Google last Friday said it had mistakenly collected data sent over Wi-Fi networks using its Street View cars. The company had previously said that while its Street View cars collected publicly broadcast Wi-Fi network names and MAC addresses from Wi-Fi routers as the vehicles drove about snapping pictures, no "payload data" -- the packets of data being transmitted over open Wi-Fi networks -- was collected.
At the company's annual developer conference Wednesday, Google co-founder Sergey Brin commented bluntly, "We screwed up," he said. "I'm not going to make any excuses about it."
In the U.S., Representatives Joe Barton (R-Tex.) and Edward Markey (D-Mass.) wrote to the Federal Trade Commission requesting an investigation into the data collected, who accessed the information and how that could have harmed consumers.
"Do Google's data collection practices with respect to Wi-Fi networks violate the public's reasonable expectation of privacy? Did Google collect passwords associated with Internet usage by consumers?" they asked in their letter. "Do Google's actions form the basis of an unfair or deceptive act or practice that constitutes harm to consumers?"
In Europe, the Hamburg Prosecutor's Office has launched an investigation to determine whether Google broke data protection laws. It could take up to two weeks to decide whether to file charges, said Wilhelm Moellers, a spokesman at the prosecutor's office, told the news agency DAPD.
"The tapping of data is believed to have taken place over unsecured Wi-Fi networks in connection with Street View [activity]," said Moellers. "We will above all have to clarify whether the offense was deliberate."
Across the English Channel, Britain's Information Commissioner's Office called on Google to destroy the data it collected. And the Czech Office for Personal Data Protection is investigating Google for "failing to meet necessary requirements to collect data used for Street View," according to the Associated Press.
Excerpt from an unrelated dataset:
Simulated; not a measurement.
{"formula": "In3Ga8Sn3", "space_group": "Immm", "property": "Bader charges", "method": {"name": "r²SCAN, with Bader's analysis of the density", "program": "our DFT code", "known_error": "In our tests on over 100 crystals, our DFT code's and VASP's mean charges of an element differed by 0.01 e in the median, and by about 0.3 e at most, in perchlorates, where our DFT code's match a calculation with all the electrons."}, "notes": ["Sites are numbered by element in the order of the structure's list, and are given only where an element's atoms differ by 0.05 e or more.", "A Bader charge is not an oxidation state: in a salt it's usually smaller, and in an alloy it also counts how the atoms share the space.", "Our own script averages the atoms' charges, and gives any maximum of the density on a bond between two like atoms of a non-metal or metalloid to those atoms.", "Electrons between the atoms, as in an electride, count as an atom's unless the density has a maximum there.", "The values leave out spin–orbit coupling.", "The remaining notes are on the crystal's structure and ground state.", "r²SCAN puts grey tin, the reference for Sn, about 0.1 eV per atom too far below white tin, the metal (against the real difference in Mehl et al., arXiv:2010.07168). So a metal's formation energy can be about 0.1 eV too high for each Sn atom, as our fit to measured intermetallics also finds, with a wide scatter. That changes its energy above the hull only where elemental Sn is a competing phase."], "structure": {"cell": {"a": 4.305, "b": 11.414, "c": 12.811}, "sites": [["In", "2a", 0, 0, 0], ["In", "4i", 0, 0, 0.3139], ["Ga", "8l", 0, 0.2488, 0.1607], ["Ga", "8l", 0, 0.3891, 0.326], ["Sn", "2d", 0.5, 0, 0.5], ["Sn", "4h", 0, 0.219, 0.5]], "relaxed_in": "r²SCAN", "starting_structure": "a calculated one from the Alexandria database"}, "values": {"mean_charges_e": {"In": 0.28, "Ga": -0.1, "Sn": -0.01}, "charges_of_unlike_sites_e": {"In1": 0.33, "In2": 0.25, "Ga1": -0.02, "Ga2": -0.18, "Sn1": 0.02, "Sn2": -0.03}, "mean_basin_volumes_Å3": {"In": 25.2, "Ga": 19.9, "Sn": 26.7}}, "ground_state": {"method": "r²SCAN", "program": "our DFT code", "energy_above_hull_meV_per_atom": 117, "magnetic_order": "none"}, "run_times": {"this_property": ["Our DFT code, r²SCAN single point with Bader charges (14 atoms, 288 k-points): 19 s on 16 vCPUs (Intel Xeon)."]}}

Google explained that the breach was "a mistake."
Alan Eustace, Google's senior vice president of Engineering & Research, wrote an explanation of the "mistake" in the company's blog: "In 2006 an engineer working on an experimental Wi-Fi project wrote a piece of code that sampled all categories of publicly broadcast Wi-Fi data. A year later, when our mobile team started a project to collect basic Wi-Fi network data like SSID information and MAC addresses using Google's Street View cars, they included that code in their software -- although the project leaders did not want, and had no intention of using payload data."